I see. Well, yes, this use-case will not benefit much from remote splice. How about more
interactive debug by, say, gdb? It may attach, then splice all the memory, then analyze
the victim code/data w/o copying it to its address space?

-- Pavel
Andrey Vagin Feb. 28, 2018, 5:50 p.m.

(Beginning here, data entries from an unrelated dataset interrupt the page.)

A fitted model's guesses for materials that may not exist (not first-principles results).

| crystal | symmetry | method | elastic constant (C66) [GPa] |
|---|---|---|---|
| As₂Fe₅N₂Na₂Ni₅ | P1 | ML-r²SCAN | 48 |
| CaIn₅O | P4/mmm | ML-r²SCAN | 22 |
| GeMg₄Se₈Si | Pmmn | ML-r2SCAN+rVV10 and r2SCAN | 21 |
| Ag₃CsHo₂Se₅ | Cmcm | ML-r2SCAN+rVV10 | 26 |
| AlCo₃Nd₃ | Cmcm | ML-r²SCAN | 22 |
| CoIrRu₄ | Cmmm | ML-r²SCAN | 215 |
| AsSbW | P2₁/c | ML-r²SCAN | 92 |
| Na₂O₇Te₂ | P1̄ | ML-r²SCAN | 38 |
| Ag₁₃Cu₂Mg₁₂Rh₃Sr₆ | Cmmm | ML-r²SCAN | 24 |
| AlF₉NbO₇P₃ | Ibam | ML-r2SCAN+rVV10 | 13 |
| Al₄As₅Ga | Imm2 | ML-r2SCAN+rVV10 and r2SCAN | 37 |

UTC | #8
On Wed, Feb 28, 2018 at 10:12:55AM +0300, Pavel Emelyanov wrote:
> On 02/27/2018 05:18 AM, Dmitry V. Levin wrote:
> > On Mon, Feb 26, 2018 at 12:02:25PM +0300, Pavel Emelyanov wrote:
> >> On 02/21/2018 03:44 AM, Andrew Morton wrote:
> >>> On Tue,  9 Jan 2018 08:30:49 +0200 Mike Rapoport <rppt@linux.vnet.ibm.com> wrote:
> >>>
> >>>> This patches introduces new process_vmsplice system call that combines
> >>>> functionality of process_vm_read and vmsplice.
> >>>
> >>> All seems fairly strightforward.  The big question is: do we know that
> >>> people will actually use this, and get sufficient value from it to
> >>> justify its addition?
> >>
> >> Yes, that's what bothers us a lot too :) I've tried to start with finding out if anyone 
> >> used the sys_read/write_process_vm() calls, but failed :( Does anybody know how popular
> >> these syscalls are?
> > 
> > Well, process_vm_readv itself is quite popular, it's used by debuggers nowadays,
> > see e.g.
> > $ strace -qq -esignal=none -eprocess_vm_readv strace -qq -o/dev/null cat /dev/null
> 
> I see. Well, yes, this use-case will not benefit much from remote splice. How about more
> interactive debug by, say, gdb? It may attach, then splice all the memory, then analyze
> the victim code/data w/o copying it to its address space?

Hmm, in this case, you probably will want to be able to map pipe pages
into memory.

> 
> -- Pavel
Atchley, Scott Feb. 28, 2018, 11:12 p.m. UTC | #9
> On Feb 28, 2018, at 2:12 AM, Pavel Emelyanov <xemul@virtuozzo.com> wrote:
> 
> On 02/27/2018 05:18 AM, Dmitry V. Levin wrote:
>> On Mon, Feb 26, 2018 at 12:02:25PM +0300, Pavel Emelyanov wrote:
>>> On 02/21/2018 03:44 AM, Andrew Morton wrote:
>>>> On Tue,  9 Jan 2018 08:30:49 +0200 Mike Rapoport <rppt@linux.vnet.ibm.com> wrote:
>>>> 
>>>>> This patches introduces new process_vmsplice system call that combines
>>>>> functionality of process_vm_read and vmsplice.
>>>> 
>>>> All seems fairly strightforward.  The big question is: do we know that
>>>> people will actually use this, and get sufficient value from it to
>>>> justify its addition?
>>> 
>>> Yes, that's what bothers us a lot too :) I've tried to start with finding out if anyone 
>>> used the sys_read/write_process_vm() calls, but failed :( Does anybody know how popular
>>> these syscalls are?
>> 
>> Well, process_vm_readv itself is quite popular, it's used by debuggers nowadays,
>> see e.g.
>> $ strace -qq -esignal=none -eprocess_vm_readv strace -qq -o/dev/null cat /dev/null
> 
> I see. Well, yes, this use-case will not benefit much from remote splice. How about more
> interactive debug by, say, gdb? It may attach, then splice all the memory, then analyze
> the victim code/data w/o copying it to its address space?
> 
> -- Pavel

I may be completely off base, but could a FUSE daemon use this to read memory from the client and dump it to a file descriptor without copying the data into the kernel?